**WORK ORDER**. Output each record exactly. Leave none out.

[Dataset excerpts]
+++

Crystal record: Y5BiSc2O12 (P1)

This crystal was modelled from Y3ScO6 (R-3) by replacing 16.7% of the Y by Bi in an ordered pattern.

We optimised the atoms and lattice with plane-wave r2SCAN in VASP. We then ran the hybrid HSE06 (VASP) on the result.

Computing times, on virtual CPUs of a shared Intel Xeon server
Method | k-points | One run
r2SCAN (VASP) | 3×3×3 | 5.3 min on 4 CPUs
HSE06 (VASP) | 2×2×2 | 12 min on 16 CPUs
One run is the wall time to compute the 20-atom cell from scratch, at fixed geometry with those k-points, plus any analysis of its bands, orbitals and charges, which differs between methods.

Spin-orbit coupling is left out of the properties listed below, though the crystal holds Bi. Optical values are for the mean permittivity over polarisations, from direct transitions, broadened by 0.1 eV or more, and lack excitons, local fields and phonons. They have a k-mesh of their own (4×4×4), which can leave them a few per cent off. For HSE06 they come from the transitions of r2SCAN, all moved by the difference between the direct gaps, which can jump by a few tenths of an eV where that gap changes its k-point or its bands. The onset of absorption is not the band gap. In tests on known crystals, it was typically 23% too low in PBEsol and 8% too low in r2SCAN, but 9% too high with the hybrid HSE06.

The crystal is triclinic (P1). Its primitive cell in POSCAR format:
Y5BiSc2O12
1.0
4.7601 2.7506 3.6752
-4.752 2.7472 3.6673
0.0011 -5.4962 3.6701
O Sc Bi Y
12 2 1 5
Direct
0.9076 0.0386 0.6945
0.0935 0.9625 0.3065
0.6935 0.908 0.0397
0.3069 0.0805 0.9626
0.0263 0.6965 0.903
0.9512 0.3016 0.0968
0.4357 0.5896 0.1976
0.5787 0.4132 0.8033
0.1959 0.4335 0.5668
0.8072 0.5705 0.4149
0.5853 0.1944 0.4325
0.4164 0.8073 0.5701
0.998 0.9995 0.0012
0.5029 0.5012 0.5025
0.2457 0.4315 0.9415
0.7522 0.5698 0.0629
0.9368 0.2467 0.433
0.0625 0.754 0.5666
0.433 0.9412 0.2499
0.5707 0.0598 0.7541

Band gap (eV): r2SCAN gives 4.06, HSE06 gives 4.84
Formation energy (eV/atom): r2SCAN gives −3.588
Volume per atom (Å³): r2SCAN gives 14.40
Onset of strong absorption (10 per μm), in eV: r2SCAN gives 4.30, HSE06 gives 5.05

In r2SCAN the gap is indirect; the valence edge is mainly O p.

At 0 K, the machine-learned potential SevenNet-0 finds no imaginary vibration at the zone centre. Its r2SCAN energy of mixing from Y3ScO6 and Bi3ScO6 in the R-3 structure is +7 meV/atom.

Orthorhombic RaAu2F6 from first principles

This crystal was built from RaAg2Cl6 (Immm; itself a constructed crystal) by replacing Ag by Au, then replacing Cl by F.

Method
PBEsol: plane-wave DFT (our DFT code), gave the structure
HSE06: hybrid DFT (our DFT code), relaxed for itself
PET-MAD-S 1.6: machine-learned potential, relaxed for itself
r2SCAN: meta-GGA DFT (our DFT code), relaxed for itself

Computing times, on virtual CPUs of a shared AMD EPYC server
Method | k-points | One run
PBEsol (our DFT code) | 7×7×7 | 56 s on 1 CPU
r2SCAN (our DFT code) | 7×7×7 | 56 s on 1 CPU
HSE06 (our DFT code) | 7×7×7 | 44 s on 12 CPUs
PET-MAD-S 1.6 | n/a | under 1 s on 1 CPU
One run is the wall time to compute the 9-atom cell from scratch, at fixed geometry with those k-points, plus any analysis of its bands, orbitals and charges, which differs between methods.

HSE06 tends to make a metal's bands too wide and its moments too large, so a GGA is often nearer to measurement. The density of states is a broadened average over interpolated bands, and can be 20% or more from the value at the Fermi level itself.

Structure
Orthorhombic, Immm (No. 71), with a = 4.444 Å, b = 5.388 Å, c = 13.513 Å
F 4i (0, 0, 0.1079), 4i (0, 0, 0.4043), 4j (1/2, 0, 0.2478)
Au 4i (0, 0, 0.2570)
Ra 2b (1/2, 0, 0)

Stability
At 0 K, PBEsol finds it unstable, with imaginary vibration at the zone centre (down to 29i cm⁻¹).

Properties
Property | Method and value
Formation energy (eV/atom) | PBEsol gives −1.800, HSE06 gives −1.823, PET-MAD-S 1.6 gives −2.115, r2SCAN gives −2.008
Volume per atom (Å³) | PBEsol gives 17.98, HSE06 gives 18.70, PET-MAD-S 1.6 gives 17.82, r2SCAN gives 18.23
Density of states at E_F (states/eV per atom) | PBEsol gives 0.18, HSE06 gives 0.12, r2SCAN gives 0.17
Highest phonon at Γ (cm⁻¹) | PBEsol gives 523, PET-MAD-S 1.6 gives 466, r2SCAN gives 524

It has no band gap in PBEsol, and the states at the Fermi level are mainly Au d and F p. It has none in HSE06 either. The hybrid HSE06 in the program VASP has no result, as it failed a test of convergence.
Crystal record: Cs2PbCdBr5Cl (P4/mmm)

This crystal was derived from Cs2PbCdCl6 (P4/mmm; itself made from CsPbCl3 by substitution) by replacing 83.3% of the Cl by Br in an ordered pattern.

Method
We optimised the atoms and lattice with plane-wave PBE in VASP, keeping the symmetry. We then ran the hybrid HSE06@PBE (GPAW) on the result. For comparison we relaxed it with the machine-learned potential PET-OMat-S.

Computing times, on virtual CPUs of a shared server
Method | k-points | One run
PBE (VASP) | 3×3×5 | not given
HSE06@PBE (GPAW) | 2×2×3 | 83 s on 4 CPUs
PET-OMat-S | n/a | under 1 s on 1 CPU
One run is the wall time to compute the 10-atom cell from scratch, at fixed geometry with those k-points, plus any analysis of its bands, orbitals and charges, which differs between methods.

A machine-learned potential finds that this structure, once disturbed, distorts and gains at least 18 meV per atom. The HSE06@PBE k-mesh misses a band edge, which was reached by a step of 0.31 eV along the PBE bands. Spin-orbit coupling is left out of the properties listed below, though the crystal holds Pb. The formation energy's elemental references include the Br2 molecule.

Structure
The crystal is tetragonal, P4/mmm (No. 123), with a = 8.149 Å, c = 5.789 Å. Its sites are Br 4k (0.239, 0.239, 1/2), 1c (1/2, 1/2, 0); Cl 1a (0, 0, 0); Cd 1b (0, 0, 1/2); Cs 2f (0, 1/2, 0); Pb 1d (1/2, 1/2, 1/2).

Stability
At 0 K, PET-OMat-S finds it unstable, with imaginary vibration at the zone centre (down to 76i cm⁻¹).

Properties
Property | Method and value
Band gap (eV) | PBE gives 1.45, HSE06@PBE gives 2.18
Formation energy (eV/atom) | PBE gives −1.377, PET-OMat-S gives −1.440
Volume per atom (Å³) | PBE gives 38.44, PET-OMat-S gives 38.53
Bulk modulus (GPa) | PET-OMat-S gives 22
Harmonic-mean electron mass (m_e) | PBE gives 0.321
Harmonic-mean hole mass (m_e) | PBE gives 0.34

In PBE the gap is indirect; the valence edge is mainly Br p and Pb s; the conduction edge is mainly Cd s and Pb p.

+++

**RESULT OF THE TASK**.
Crystal record: Y5BiSc2O12 (P1)

This crystal was modelled from Y3ScO6 (R-3) by replacing 16.7% of the Y by Bi in an ordered pattern.

We optimised the atoms and lattice with plane-wave r2SCAN in VASP. We then ran the hybrid HSE06 (VASP) on the result.

Computing times, on virtual CPUs of a shared Intel Xeon server
Method | k-points | One run
r2SCAN (VASP) | 3×3×3 | 5.3 min on 4 CPUs
HSE06 (VASP) | 2×2×2 | 12 min on 16 CPUs
One run is the wall time to compute the 20-atom cell from scratch, at fixed geometry with those k-points, plus any analysis of its bands, orbitals and charges, which differs between methods.

Spin-orbit coupling is left out of the properties listed below, though the crystal holds Bi. Optical values are for the mean permittivity over polarisations, from direct transitions, broadened by 0.1 eV or more, and lack excitons, local fields and phonons. They have a k-mesh of their own (4×4×4), which can leave them a few per cent off. For HSE06 they come from the transitions of r2SCAN, all moved by the difference between the direct gaps, which can jump by a few tenths of an eV where that gap changes its k-point or its bands. The onset of absorption is not the band gap. In tests on known crystals, it was typically 23% too low in PBEsol and 8% too low in r2SCAN, but 9% too high with the hybrid HSE06.

The crystal is triclinic (P1). Its primitive cell in POSCAR format:
Y5BiSc2O12
1.0
4.7601 2.7506 3.6752
-4.752 2.7472 3.6673
0.0011 -5.4962 3.6701
O Sc Bi Y
12 2 1 5
Direct
0.9076 0.0386 0.6945
0.0935 0.9625 0.3065
0.6935 0.908 0.0397
0.3069 0.0805 0.9626
0.0263 0.6965 0.903
0.9512 0.3016 0.0968
0.4357 0.5896 0.1976
0.5787 0.4132 0.8033
0.1959 0.4335 0.5668
0.8072 0.5705 0.4149
0.5853 0.1944 0.4325
0.4164 0.8073 0.5701
0.998 0.9995 0.0012
0.5029 0.5012 0.5025
0.2457 0.4315 0.9415
0.7522 0.5698 0.0629
0.9368 0.2467 0.433
0.0625 0.754 0.5666
0.433 0.9412 0.2499
0.5707 0.0598 0.7541

Band gap (eV): r2SCAN gives 4.06, HSE06 gives 4.84
Formation energy (eV/atom): r2SCAN gives −3.588
Volume per atom (Å³): r2SCAN gives 14.40
Onset of strong absorption (10 per μm), in eV: r2SCAN gives 4.30, HSE06 gives 5.05

In r2SCAN the gap is indirect; the valence edge is mainly O p.

At 0 K, the machine-learned potential SevenNet-0 finds no imaginary vibration at the zone centre. Its r2SCAN energy of mixing from Y3ScO6 and Bi3ScO6 in the R-3 structure is +7 meV/atom.

Orthorhombic RaAu2F6 from first principles

This crystal was built from RaAg2Cl6 (Immm; itself a constructed crystal) by replacing Ag by Au, then replacing Cl by F.

Method
PBEsol: plane-wave DFT (our DFT code), gave the structure
HSE06: hybrid DFT (our DFT code), relaxed for itself
PET-MAD-S 1.6: machine-learned potential, relaxed for itself
r2SCAN: meta-GGA DFT (our DFT code), relaxed for itself

Computing times, on virtual CPUs of a shared AMD EPYC server
Method | k-points | One run
PBEsol (our DFT code) | 7×7×7 | 56 s on 1 CPU
r2SCAN (our DFT code) | 7×7×7 | 56 s on 1 CPU
HSE06 (our DFT code) | 7×7×7 | 44 s on 12 CPUs
PET-MAD-S 1.6 | n/a | under 1 s on 1 CPU
One run is the wall time to compute the 9-atom cell from scratch, at fixed geometry with those k-points, plus any analysis of its bands, orbitals and charges, which differs between methods.

HSE06 tends to make a metal's bands too wide and its moments too large, so a GGA is often nearer to measurement. The density of states is a broadened average over interpolated bands, and can be 20% or more from the value at the Fermi level itself.

Structure
Orthorhombic, Immm (No. 71), with a = 4.444 Å, b = 5.388 Å, c = 13.513 Å
F 4i (0, 0, 0.1079), 4i (0, 0, 0.4043), 4j (1/2, 0, 0.2478)
Au 4i (0, 0, 0.2570)
Ra 2b (1/2, 0, 0)

Stability
At 0 K, PBEsol finds it unstable, with imaginary vibration at the zone centre (down to 29i cm⁻¹).

Properties
Property | Method and value
Formation energy (eV/atom) | PBEsol gives −1.800, HSE06 gives −1.823, PET-MAD-S 1.6 gives −2.115, r2SCAN gives −2.008
Volume per atom (Å³) | PBEsol gives 17.98, HSE06 gives 18.70, PET-MAD-S 1.6 gives 17.82, r2SCAN gives 18.23
Density of states at E_F (states/eV per atom) | PBEsol gives 0.18, HSE06 gives 0.12, r2SCAN gives 0.17
Highest phonon at Γ (cm⁻¹) | PBEsol gives 523, PET-MAD-S 1.6 gives 466, r2SCAN gives 524

It has no band gap in PBEsol, and the states at the Fermi level are mainly Au d and F p. It has none in HSE06 either. The hybrid HSE06 in the program VASP has no result, as it failed a test of convergence.
Crystal record: Cs2PbCdBr5Cl (P4/mmm)

This crystal was derived from Cs2PbCdCl6 (P4/mmm; itself made from CsPbCl3 by substitution) by replacing 83.3% of the Cl by Br in an ordered pattern.

Method
We optimised the atoms and lattice with plane-wave PBE in VASP, keeping the symmetry. We then ran the hybrid HSE06@PBE (GPAW) on the result. For comparison we relaxed it with the machine-learned potential PET-OMat-S.

Computing times, on virtual CPUs of a shared server
Method | k-points | One run
PBE (VASP) | 3×3×5 | not given
HSE06@PBE (GPAW) | 2×2×3 | 83 s on 4 CPUs
PET-OMat-S | n/a | under 1 s on 1 CPU
One run is the wall time to compute the 10-atom cell from scratch, at fixed geometry with those k-points, plus any analysis of its bands, orbitals and charges, which differs between methods.

A machine-learned potential finds that this structure, once disturbed, distorts and gains at least 18 meV per atom. The HSE06@PBE k-mesh misses a band edge, which was reached by a step of 0.31 eV along the PBE bands. Spin-orbit coupling is left out of the properties listed below, though the crystal holds Pb. The formation energy's elemental references include the Br2 molecule.

Structure
The crystal is tetragonal, P4/mmm (No. 123), with a = 8.149 Å, c = 5.789 Å. Its sites are Br 4k (0.239, 0.239, 1/2), 1c (1/2, 1/2, 0); Cl 1a (0, 0, 0); Cd 1b (0, 0, 1/2); Cs 2f (0, 1/2, 0); Pb 1d (1/2, 1/2, 1/2).

Stability
At 0 K, PET-OMat-S finds it unstable, with imaginary vibration at the zone centre (down to 76i cm⁻¹).

Properties
Property | Method and value
Band gap (eV) | PBE gives 1.45, HSE06@PBE gives 2.18
Formation energy (eV/atom) | PBE gives −1.377, PET-OMat-S gives −1.440
Volume per atom (Å³) | PBE gives 38.44, PET-OMat-S gives 38.53
Bulk modulus (GPa) | PET-OMat-S gives 22
Harmonic-mean electron mass (m_e) | PBE gives 0.321
Harmonic-mean hole mass (m_e) | PBE gives 0.34

In PBE the gap is indirect; the valence edge is mainly Br p and Pb s; the conduction edge is mainly Cd s and Pb p.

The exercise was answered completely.